The third point I want to emphasize about the distinction of Buddha’s life is his seven-day meditation under the Podhi tree which eventually lead to his “enlightenment,” viz., his realization of the four noble truths which defeats the human ignorance towards true reality.
Still, let me use some comparison to express my overall feeling to this part of Buddha’s story. We all know that Socrates, Plato and Aristotle all had a certain level of formal education before they constructed their philosophies. We also know that Confucius and virtually all Ru scholars were very much cherishing the value of education. However, what education did the Buddha get? We didn’t find any mention of teachers or tutors when he stayed in the royal household; when we get to know that one central teaching of Buddhism is the concept of “no-self,” neither could we find where this concept came from, except that the concept was a direct refutation against the idea of “Atman” in Upanishadic Hinduism. In other words, it is truly remarkable for Siddhartha to ground his central teaching not upon any book, any tradition, or any source of historical authority. Rather, the genuine foundation of the Buddhist teaching was actually the experience which a human figure, Siddhartha, got from an intensive and prolonged practice of meditation!

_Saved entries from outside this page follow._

Relaxed structures: TiO2

In TiO2, every Ti atom was replaced by Zr, Sn or Hf. Each began in the structure of TiO2, and the atoms and the lattice relaxed within its symmetry.

SnO2 (Pbca), relaxed in PBEsol (Quantum ESPRESSO):
{"group": "Pbca", "cell": {"a": 5.499, "b": 9.655, "c": 5.758}, "sites": [["O", "8c", 0.0315, 0.7348, 0.8786], ["O", "8c", 0.1698, 0.513, 0.6574], ["Sn", "8c", 0.1412, 0.13, 0.8967]]}

HfO2 (Pbca), relaxed in PBEsol (Quantum ESPRESSO):
{"group": "Pbca", "cell": {"a": 5.511, "b": 9.844, "c": 5.736}, "sites": [["Hf", "8c", 0.1453, 0.1297, 0.9022], ["O", "8c", 0.0252, 0.7313, 0.8795], ["O", "8c", 0.1719, 0.5142, 0.6541]]}

HfO2 (Pbca), held on the lattice of TiO2, relaxed in PBEsol (Quantum ESPRESSO):
{"group": "Pbca", "cell": {"a": 5.122, "b": 9.17, "c": 5.441}, "sites": [["Hf", "8c", 0.19, 0.1425, 0.9578], ["O", "8c", 0.0496, 0.7128, 0.2476], ["O", "8c", 0.2059, 0.5511, 0.6234]]}
Relaxed structures: WTiO4

Films of WTiO4 with (100) faces were cut to different thicknesses. Each has the bulk's composition, and bare surfaces. Indices refer to the conventional cell of the ordered crystal (Pmma). The in-plane lattice was held at the bulk's, and all atoms relaxed.

WTiO4 (Pmma), relaxed in WC (SIESTA):
{"group": "Pmma", "cell": {"a": 3.947, "b": 3.838, "c": 8.979}, "sites": [["O", "2e", 0.25, 0, 0.3732], ["O", "2e", 0.25, 0, 0.8979], ["O", "2f", 0.25, 0.5, 0.1612], ["O", "2f", 0.25, 0.5, 0.6195], ["Ti", "2e", 0.25, 0, 0.1083], ["W", "2f", 0.25, 0.5, 0.3855]]}

The (100) surface of WTiO4 (Pmma), 3.9 Å film, relaxed in PBEsol (our DFT code):
12
Lattice="3.8272 0 0 0 8.9579 0 0 0 14.9665" pbc="T T F"
O 1.914 1.407 6.152
O 1.914 5.222 6.37
O 0 3.174 6.486
O 0 8.194 6.521
Ti 0 1.114 6.729
W 1.914 3.256 6.823
W 1.914 5.702 8.144
Ti 0 7.844 8.237
O 0 0.764 8.446
O 0 5.784 8.48
O 1.914 3.736 8.597
O 1.914 7.55 8.815

The (100) surface of WTiO4 (Pmma), 3.9 Å film, relaxed in WC (SIESTA):
12
Lattice="3.8375 0 0 0 8.9796 0 0 0 14.9665" pbc="T T F"
O 1.919 1.404 6.148
O 1.919 5.235 6.361
O 0 3.18 6.472
O 0 8.208 6.519
Ti 0 1.111 6.721
W 1.919 3.263 6.823
W 1.919 5.717 8.144
Ti 0 7.868 8.246
O 0 0.771 8.447
O 0 5.8 8.495
O 1.919 3.744 8.605
O 1.919 7.576 8.819

The (100) surface of WTiO4 (Pmma), 5.9 Å film, relaxed in PBEsol (our DFT code):
18
Lattice="3.8272 0 0 0 8.9579 0 0 0 16.933" pbc="T T F"
O 1.914 1.377 5.881
O 0 3.195 6.391
Ti 0 1.052 6.582
W 1.914 3.213 6.631
O 0 8.257 6.587
O 1.914 5.179 6.808
O 0 1.051 8.467
O 1.914 3.249 8.467
O 0 5.898 8.467
W 1.914 5.966 8.467
Ti 0 7.909 8.467
O 1.914 7.914 8.467
O 1.914 5.179 10.125
W 1.914 3.213 10.302
O 0 8.257 10.346
Ti 0 1.052 10.351
O 0 3.195 10.542
O 1.914 1.377 11.052

The (100) surface of WTiO4 (Pmma), 5.9 Å film, relaxed in WC (SIESTA):
18
Lattice="3.8375 0 0 0 8.9796 0 0 0 16.933" pbc="T T F"
O 1.919 1.374 5.886
O 0 3.2 6.369
Ti 0 1.051 6.576
W 1.919 3.232 6.621
O 0 8.271 6.581
O 1.919 5.198 6.791
O 0 1.055 8.467
O 1.919 3.25 8.467
O 0 5.913 8.467
W 1.919 5.982 8.467
Ti 0 7.928 8.467
O 1.919 7.937 8.467
O 1.919 5.198 10.142
W 1.919 3.232 10.313
Ti 0 1.051 10.357
O 0 8.271 10.352
O 0 3.2 10.564
O 1.919 1.374 11.047

The (100) surface of WTiO4 (Pmma), 7.9 Å film, relaxed in PBEsol (our DFT code):
24
Lattice="3.8272 0 0 0 8.9579 0 0 0 18.8995" pbc="T T F"
O 1.914 1.342 5.967
O 1.914 5.24 6.34
O 0 3.135 6.39
O 0 8.17 6.568
Ti 0 1.074 6.66
W 1.914 3.152 6.677
W 1.914 5.605 8.108
Ti 0 7.826 8.314
O 0 0.815 8.449
O 0 5.723 8.384
O 1.914 3.658 8.507
O 1.914 7.516 8.612
O 1.914 1.442 10.287
O 1.914 5.3 10.392
O 0 3.235 10.515
O 0 8.143 10.451
Ti 0 1.132 10.586
W 1.914 3.353 10.791
W 1.914 5.806 12.223
Ti 0 7.884 12.239
O 0 0.787 12.331
O 0 5.823 12.51
O 1.914 3.718 12.56
O 1.914 7.616 12.932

Actually, the defiance against literature, artifices and even words can be so radical in the later development of Buddhism that there was a unique type of Buddhism, called Zen Buddhism, which historically originated from China, and developed in Korea and Japan. Zen Buddhism proclaimed “words” as being a great obstacle to enlightenment. And the slogan for the ingenuity of Zen Buddhism is that its wisdom is “not established in any word, but transmitted outside the Buddhist teaching.” But how can a Buddhist teaching be transmitted outside the Buddhist teaching? Negatively, it is done so through the denial of the value of words and the teachings based upon words. Positively, it is through practices and human experiences, among which meditation takes an extremely significant role. Although virtually all major world religious traditions teach, practice and theorize meditation, the preponderate role Buddhism ascribes to it still makes Buddhism very distinctive in this regard among its peers.
Good, I have elaborated several major points of my philosophical understanding of Buddha’s story. As we will learn down the road, Buddhism evolves and diversifies greatly across varying geographical regions of the world and in varying periods of human history. It would be very inspiring to get to learn all these variations within Buddhism; however, as Buddhism started from a fairy tale with such a philosophical density, we can expect that the meaning of the tale will grow, proliferate, and twist according to different readers, and according to different ages of the same reader’s.